Of course, there may well have been considerable skill involved in creating the formula used in any given line of soup. Also, science and artistic flair can be combined to produce food (I’m thinking about molecular gastronomy), but I’m not very knowlegeable about that at all.
I have the impression that even though, during her lifetime, she had nothing like the fame of Sir Walter Scott (“the first English-language author to achieve truly international fame in his lifetime”), she “had a modest and growing success in her lifetime and by the end of her life her identity as the author of the novels was known to some.” I hope you’re right that “there is something similar here with H/M&B and the romance genre in general.” I also very much hope you enjoy reading For Love and Money.
One thing I can attest to, as a long-time Harlequin/Mills & Boon writer and someone who has also written “serious” stuff – theatre plays, is that the process is exactly the same. I’ve been on the receiving end, many times, of assumptions that it’s different – that genre fiction writers somehow operate on a lesser creative level than do literary writers or other writers of more worthy material (e.g. highbrow film scripts) but every discussion I’ve ever had with other romance writers, or with “serious” writers, suggests that all the highs of insight and creation and problem solving and the lows of writing block or characters who won’t gel or holes in story are identical.
So even if we are “writing for money” it doesn’t change how the writing gets done.

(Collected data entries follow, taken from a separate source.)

First-principles data

Crystal & Symmetry & Functional & E$_{form}$ [eV/atom] & measured \\
\hline
HfN$_{2}$W & P$\bar{6}$m2, #187 & PET-OMat-S (machine-learned potential) & -0.83 & - \\
fluorite-type Al$_{2}$Cu & Fm$\bar{3}$m, #225 & DFT-PBEsol & -0.18 & Al2Cu (I4/mcm): formation enthalpy = -9.75 kcal/mol, or -0.141 eV/atom (298 K) \\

Simulation summary

We ran PET-MAD-S 1.6 (machine-learned potential) on monoclinic Hf₆N₅ (C2/m) and found that its formation enthalpy is -1.8 eV/atom.

When cubic ordered Mg₀.₂₅Cd₀.₇₅Se (P4̄3m) is calculated with LDA, the formation enthalpy is -0.7 eV/atom.

We ran r2SCAN+D3(BJ) on a sheet of MgSc2Br6 (C2/m) (1 layer) and found that its formation enthalpy is -1.9 eV/atom.

When tetragonal Ir₃Ni (P4/mmm) is calculated with PET-OMat-S (machine-learned potential), the formation enthalpy is 0.0 eV/atom.

When tetragonal Sr₂OPo (P4/nmm) is calculated with r2SCAN+D3(BJ) (remark: doubtful: it includes the strain energy of another functional's geometry), the formation enthalpy is -2.4 eV/atom.

When monoclinic Ir₄PbGe₃ (Pm) is calculated with PBEsol, the formation enthalpy is -0.1 eV/atom.

When tetragonal LaAuGa₂Al₄ (P4/mmm) is calculated with MACE-MPA-0 (machine-learned potential), the formation enthalpy is -0.5 eV/atom.

When trigonal AlGeO₃ (P3̄1m) is calculated with r2SCAN, the formation enthalpy is -2.5 eV/atom.

When monoclinic Rb₂CaZn₂S₄ (C2/m) is calculated with LDA, the formation enthalpy is -1.4 eV/atom.

When monoclinic Sr₄AsP₃F₄ (Cm) is calculated with r2SCAN+D3(BJ), the formation enthalpy is -2.6 eV/atom.

We ran HSE06 on SrCd2 (Imma) and found that its formation enthalpy is -0.3 eV/atom.

When Ba8Pd4Te3S (C2/m) is calculated with r2SCAN, the formation enthalpy is -1.3 eV/atom.

When BaMg3Ga2 (C2/m) is calculated with r2SCAN+SOC (remark: doubtful: it includes the strain energy of another functional's geometry), the formation enthalpy is -0.3 eV/atom.

When rhombohedral HfSeHBr (R3m) is calculated with HSE06+D3(BJ) (remark: doubtful: it includes the strain energy of another functional's geometry), the formation enthalpy is -1.4 eV/atom.

When monoclinic Zr₄AsSeS₄ (Cm) is calculated with PBEsol, the formation enthalpy is -1.5 eV/atom.

We ran r2SCAN on monoclinic InGa₅Sb₃BiAs₂ (Pm) and found that its formation enthalpy is -0.2 eV/atom.

When monoclinic HfZrSe₂Te₂ (Pm) is calculated with PET-OMat-S (machine-learned potential) (remark: doubtful: it includes the strain energy of another functional's geometry), the formation enthalpy is -1.1 eV/atom.

When InBNP (Cm) is calculated with r2SCAN, the formation enthalpy is 0.1 eV/atom.

We ran PET-OMAD-S (machine-learned potential) on orthorhombic Pd₃Cu₅ (Cmmm) and found that its formation enthalpy is -0.1 eV/atom.

When monoclinic Hf₅C₄N (C2/m) is calculated with PBEsol, the formation enthalpy is -1.2 eV/atom.

When tetragonal MgZn₂Se₃ (I4̄m2) is calculated with PBEsol+D3 (remark: doubtful: it includes the strain energy of another functional's geometry), the formation enthalpy is -0.8 eV/atom.

When TaNbAsP (Cm) is calculated with PET-MAD-S 1.6 (machine-learned potential), the formation enthalpy is -0.9 eV/atom.

We ran LDA on rhombohedral Sc₃Zr₂N₄ (R3̄m) (remark: doubtful: it includes the strain energy of another functional's geometry) and found that its formation enthalpy is -2.1 eV/atom.

When Zr2TiSnS2Se6 (P1) is calculated with rVV10, the formation enthalpy is -1.0 eV/atom.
With r²SCAN+U, we obtain for orthorhombic SnCoZnO4 (space group Imma) a theoretical direct gap Eg^dir of 1.36 eV and a theoretical SOC-corrected band gap of 1.36 eV.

It’s really good to hear this directly from someone who’s been on both sides of the high/low divide. I have come across some (though not very many) romance authors who insist that what they are writing is “only” entertainment and not literature. I wonder if that has anything to do with perceptions about what constitutes literary fiction. Or perhaps it’s modesty, because the authors are comparing themselves to writers like Shakespeare and Austen?